TASK GOAL: Which lines below fall between the one containing "Ba1 Pd2 Sb2, P4/mmm, -, PBEsol, without" and the one containing "1T-SnSe₂, P-3m1, +1.5%"? Repeat them exactly, counting both of those lines, and add nothing else.
▼
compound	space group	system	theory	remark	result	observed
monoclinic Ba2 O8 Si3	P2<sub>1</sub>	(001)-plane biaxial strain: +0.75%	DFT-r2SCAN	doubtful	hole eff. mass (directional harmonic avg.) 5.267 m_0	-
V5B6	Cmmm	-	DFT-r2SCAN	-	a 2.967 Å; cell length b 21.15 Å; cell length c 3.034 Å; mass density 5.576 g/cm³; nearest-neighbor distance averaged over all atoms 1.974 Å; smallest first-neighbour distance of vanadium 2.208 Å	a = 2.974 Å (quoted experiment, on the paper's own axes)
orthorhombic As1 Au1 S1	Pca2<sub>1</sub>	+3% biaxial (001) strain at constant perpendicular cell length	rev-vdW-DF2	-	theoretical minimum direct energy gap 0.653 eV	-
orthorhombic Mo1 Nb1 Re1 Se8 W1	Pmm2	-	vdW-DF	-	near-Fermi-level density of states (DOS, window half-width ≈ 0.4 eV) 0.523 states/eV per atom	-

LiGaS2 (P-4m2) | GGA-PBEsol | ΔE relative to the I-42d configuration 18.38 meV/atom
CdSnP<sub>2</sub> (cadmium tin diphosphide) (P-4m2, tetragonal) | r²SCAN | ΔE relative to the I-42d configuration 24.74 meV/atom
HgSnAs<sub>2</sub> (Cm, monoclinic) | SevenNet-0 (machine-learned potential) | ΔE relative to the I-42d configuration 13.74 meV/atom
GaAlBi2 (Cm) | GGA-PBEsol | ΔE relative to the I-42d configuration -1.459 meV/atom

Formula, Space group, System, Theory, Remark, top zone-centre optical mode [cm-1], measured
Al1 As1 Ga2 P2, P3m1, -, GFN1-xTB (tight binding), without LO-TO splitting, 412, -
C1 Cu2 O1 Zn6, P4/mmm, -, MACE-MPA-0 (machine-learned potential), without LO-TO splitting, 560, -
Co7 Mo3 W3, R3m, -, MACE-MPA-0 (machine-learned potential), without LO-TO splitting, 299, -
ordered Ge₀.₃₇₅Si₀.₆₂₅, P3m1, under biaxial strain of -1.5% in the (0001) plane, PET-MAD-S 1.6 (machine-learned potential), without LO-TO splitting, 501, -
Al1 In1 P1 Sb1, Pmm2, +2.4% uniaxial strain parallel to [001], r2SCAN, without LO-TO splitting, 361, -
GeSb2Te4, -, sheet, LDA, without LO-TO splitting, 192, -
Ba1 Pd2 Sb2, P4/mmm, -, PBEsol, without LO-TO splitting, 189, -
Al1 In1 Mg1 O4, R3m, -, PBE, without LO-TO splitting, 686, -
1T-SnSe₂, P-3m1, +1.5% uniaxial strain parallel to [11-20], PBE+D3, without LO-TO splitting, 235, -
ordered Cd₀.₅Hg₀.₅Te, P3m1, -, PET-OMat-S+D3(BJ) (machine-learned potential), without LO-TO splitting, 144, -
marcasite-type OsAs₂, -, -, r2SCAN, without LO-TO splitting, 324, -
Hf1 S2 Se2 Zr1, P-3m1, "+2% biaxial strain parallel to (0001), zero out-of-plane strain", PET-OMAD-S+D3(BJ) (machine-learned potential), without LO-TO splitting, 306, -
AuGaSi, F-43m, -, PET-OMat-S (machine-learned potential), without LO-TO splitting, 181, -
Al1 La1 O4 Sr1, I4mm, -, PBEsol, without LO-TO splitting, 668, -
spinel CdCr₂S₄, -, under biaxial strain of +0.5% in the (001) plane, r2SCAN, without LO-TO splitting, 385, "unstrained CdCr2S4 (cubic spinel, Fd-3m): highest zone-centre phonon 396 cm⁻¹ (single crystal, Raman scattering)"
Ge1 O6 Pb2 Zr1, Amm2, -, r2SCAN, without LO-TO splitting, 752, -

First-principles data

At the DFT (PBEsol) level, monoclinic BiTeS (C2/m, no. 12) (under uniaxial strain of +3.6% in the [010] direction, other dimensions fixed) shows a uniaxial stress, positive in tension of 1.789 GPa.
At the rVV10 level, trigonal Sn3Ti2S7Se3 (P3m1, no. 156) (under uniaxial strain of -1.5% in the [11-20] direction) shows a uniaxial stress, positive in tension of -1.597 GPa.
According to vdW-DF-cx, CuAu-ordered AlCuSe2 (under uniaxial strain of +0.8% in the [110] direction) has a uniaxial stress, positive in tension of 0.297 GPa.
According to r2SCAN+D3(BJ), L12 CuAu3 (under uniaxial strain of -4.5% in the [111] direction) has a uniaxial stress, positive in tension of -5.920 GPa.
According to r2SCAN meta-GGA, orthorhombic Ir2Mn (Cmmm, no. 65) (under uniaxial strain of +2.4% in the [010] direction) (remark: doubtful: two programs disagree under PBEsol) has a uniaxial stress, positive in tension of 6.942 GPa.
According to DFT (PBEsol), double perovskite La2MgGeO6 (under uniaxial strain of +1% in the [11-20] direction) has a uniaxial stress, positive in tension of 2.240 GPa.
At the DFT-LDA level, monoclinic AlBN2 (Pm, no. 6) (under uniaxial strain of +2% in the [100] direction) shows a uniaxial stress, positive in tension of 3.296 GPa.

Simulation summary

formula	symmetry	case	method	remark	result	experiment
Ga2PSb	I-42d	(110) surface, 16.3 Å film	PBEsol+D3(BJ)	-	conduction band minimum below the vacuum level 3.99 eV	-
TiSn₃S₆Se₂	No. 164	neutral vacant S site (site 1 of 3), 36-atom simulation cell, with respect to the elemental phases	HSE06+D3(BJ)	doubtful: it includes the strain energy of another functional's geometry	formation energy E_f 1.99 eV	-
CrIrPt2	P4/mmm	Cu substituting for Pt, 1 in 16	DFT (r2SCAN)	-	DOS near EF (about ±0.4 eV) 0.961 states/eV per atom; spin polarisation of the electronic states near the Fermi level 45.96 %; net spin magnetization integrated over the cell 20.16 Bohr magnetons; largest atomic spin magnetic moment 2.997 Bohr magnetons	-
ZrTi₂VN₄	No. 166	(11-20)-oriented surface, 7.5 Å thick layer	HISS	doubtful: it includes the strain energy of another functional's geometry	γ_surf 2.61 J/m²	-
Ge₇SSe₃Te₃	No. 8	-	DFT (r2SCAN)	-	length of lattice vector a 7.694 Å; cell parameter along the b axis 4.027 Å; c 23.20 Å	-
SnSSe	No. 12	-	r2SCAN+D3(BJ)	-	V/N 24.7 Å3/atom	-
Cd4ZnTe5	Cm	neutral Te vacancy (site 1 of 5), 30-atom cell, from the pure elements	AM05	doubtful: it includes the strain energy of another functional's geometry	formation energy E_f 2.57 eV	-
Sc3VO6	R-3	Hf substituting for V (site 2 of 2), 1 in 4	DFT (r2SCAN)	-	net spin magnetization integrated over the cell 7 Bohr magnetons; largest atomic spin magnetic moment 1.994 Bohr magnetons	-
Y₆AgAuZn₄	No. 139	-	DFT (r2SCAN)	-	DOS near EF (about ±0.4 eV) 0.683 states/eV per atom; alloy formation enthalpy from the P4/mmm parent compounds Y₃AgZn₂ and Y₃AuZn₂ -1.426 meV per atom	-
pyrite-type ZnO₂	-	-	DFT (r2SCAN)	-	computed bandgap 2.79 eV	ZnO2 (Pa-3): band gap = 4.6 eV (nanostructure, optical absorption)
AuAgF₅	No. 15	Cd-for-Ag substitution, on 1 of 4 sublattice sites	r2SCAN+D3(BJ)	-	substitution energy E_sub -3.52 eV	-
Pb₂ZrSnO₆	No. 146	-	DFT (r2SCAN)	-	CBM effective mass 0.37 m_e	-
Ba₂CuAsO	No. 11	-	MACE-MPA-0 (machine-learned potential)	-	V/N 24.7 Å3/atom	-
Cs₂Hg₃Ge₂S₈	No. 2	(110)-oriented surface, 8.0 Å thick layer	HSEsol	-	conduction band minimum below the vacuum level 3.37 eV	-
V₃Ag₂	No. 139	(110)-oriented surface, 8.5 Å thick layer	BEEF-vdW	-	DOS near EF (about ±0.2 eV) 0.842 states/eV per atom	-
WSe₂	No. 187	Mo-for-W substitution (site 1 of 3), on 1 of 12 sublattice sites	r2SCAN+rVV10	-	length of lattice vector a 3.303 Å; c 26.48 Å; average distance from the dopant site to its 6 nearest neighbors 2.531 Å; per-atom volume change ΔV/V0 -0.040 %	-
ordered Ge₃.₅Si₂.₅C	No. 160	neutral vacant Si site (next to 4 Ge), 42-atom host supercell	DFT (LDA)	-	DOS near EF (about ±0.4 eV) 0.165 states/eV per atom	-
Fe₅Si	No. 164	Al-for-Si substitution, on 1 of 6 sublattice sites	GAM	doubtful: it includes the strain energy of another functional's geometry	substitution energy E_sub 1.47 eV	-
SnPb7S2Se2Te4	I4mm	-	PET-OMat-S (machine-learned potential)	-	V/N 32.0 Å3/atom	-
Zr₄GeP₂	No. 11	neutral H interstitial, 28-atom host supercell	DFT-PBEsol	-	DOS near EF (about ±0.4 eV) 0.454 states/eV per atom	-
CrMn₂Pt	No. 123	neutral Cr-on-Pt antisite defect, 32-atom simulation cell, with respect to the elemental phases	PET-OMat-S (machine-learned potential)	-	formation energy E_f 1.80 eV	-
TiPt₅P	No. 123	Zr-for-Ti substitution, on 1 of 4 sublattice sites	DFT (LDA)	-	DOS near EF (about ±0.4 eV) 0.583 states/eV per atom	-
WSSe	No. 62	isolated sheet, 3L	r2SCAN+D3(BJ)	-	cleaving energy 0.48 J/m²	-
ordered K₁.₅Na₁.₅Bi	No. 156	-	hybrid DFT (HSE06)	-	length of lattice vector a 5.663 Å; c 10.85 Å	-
▲
YOUR SOLUTION:
Ba1 Pd2 Sb2, P4/mmm, -, PBEsol, without LO-TO splitting, 189, -
Al1 In1 Mg1 O4, R3m, -, PBE, without LO-TO splitting, 686, -
1T-SnSe₂, P-3m1, +1.5% uniaxial strain parallel to [11-20], PBE+D3, without LO-TO splitting, 235, -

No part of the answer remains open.